The Women in Construction Training Center creates teaching and workspace for a non-profit organization whose mission is training and placing women in non-traditional construction occupations. The training program is part of Moore Community House, an organization founded 90 years ago by the National United Methodist Women to serve low-income families in Biloxi, Mississippi. The interior renovation and new addition not only serves Women in Construction’s functional needs, but also communicates the “can-do” philosophy of the organization. Design-build elements in the interior renovation show innovation and resourcefulness. The roof of the outdoor workspace manifests how an ordinary, repetitive building element – a roof truss – can accomplish something unique. The roof structure is made of four different trusses to create a simple roof plane and a complex ceiling shape. Clerestory openings bring light and ventilation into the workspace and the folded roof lifts the space along building’s public side creating bays at a scale fitting for the residential neighborhood.

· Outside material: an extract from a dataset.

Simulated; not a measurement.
{"formula": "AgGeF5", "space_group": "C2/c", "property": "electronic permittivity and Born charges", "method": {"name": "HSE06 perturbation theory, with the ions held, on the structure from r²SCAN", "program": "dft", "known_error": "In our tests of HSE06 on 19 crystals without moments, the electronic permittivity was typically 2% from the measured one, and at worst 35% too low."}, "notes": ["The indices and the reflectance, at normal incidence, hold well below the gap and above the vibrations, and the polarisability is by Clausius and Mossotti's relation. A single permittivity is a mean over directions, and the single index and the reflectance follow from the mean electronic permittivity. The principal indices are listed lowest first, and the birefringence is their spread.", "Tensors have x along a and y in the plane of a and b, and a Born tensor is that of the atom at its site's listed position, with a row for each direction of the field. An element's sites are numbered in the structure's order.", "The structure's stability wasn't tested in HSE06.", "The remaining notes are on the crystal's structure and ground state.", "r²SCAN puts Cu's and Ag's filled d levels too high, so such a compound's gap is typically 1 to 2 eV too narrow, and can close."], "values": {"electronic_permittivity": 2.1, "refractive_index": 1.45, "principal_refractive_indices": [1.432, 1.453, 1.466], "birefringence": 0.033, "reflectance_below_the_gap": 0.034, "electronic_polarisability_Å3_per_formula_unit": 6.68, "electronic_permittivity_tensor": [[2.12, 0, -0.01], [0, 2.05, 0], [-0.01, 0, 2.14]], "born_charges_e": [{"site": "Ag", "mean": 1.38, "tensor": [[1.39, 0, -0.11], [0, 1.31, 0], [-0.1, 0, 1.42]]}, {"site": "Ge", "mean": 3.7, "tensor": [[3.96, 0.17, 0.32], [0.38, 3.25, 0.08], [0.26, -0.06, 3.9]]}, {"site": "F1", "mean": -1.12, "tensor": [[-1.36, 0, -0.75], [0, -0.64, 0], [-0.74, 0, -1.37]]}, {"site": "F2", "mean": -0.99, "tensor": [[-0.99, -0.32, 0.08], [-0.32, -1.22, -0.08], [0.08, -0.11, -0.76]]}, {"site": "F3", "mean": -0.99, "tensor": [[-1.0, -0.08, 0.19], [-0.1, -0.75, -0.23], [0.22, -0.2, -1.21]]}]}, "structure": {"cell": {"a": 8.559, "b": 9.719, "c": 6.117, "beta": 125.13}, "sites": [["Ag", "4e", 0, 0.1296, 0.25], ["Ge", "4c", 0.25, 0.25, 0], ["F", "4e", 0, 0.6821, 0.25], ["F", "8f", 0.1588, 0.0887, 0.0122], ["F", "8f", 0.2378, 0.3068, 0.2651]], "relaxed_in": "r²SCAN", "starting_structure": "a calculated one from the Alexandria database"}, "ground_state": {"method": "r²SCAN", "program": "dft", "energy_above_hull_meV_per_atom": 0, "magnetic_order": "none"}, "run_times": {"this_property": ["HSE06 single point (14 atoms, 3×3×3 k-mesh): 16 s on 16 vCPUs (AMD EPYC).", "HSE06 DFPT permittivity and Born charges with their ground state (14 atoms, 3×3×3 k-mesh, further k-points of its own for the field's response): 78 s on 16 vCPUs (AMD EPYC).", "Together these used 25 vCPU-minutes."]}}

The activity of building was not simply a means to produce a building; construction training for women is the organization’s mission and the building is the lasting record of achieving their mission. The construction centered around a week of forty volunteers from a sponsor organization who traveled to work on the project. The sponsor paid for most of the construction, thus supporting the organization and giving their employees a team-building, service opportunity. Accordingly, the construction created a “barn-raising” experience utilizing the time and talent of volunteers and Women in Construction students working alongside the contractor.
The new training center adds to the capacity of the organization functionally, socially and economically. It provides useful workspace as well as communicates to funders, students and potential employers the mission and “can-do” philosophy of the organization.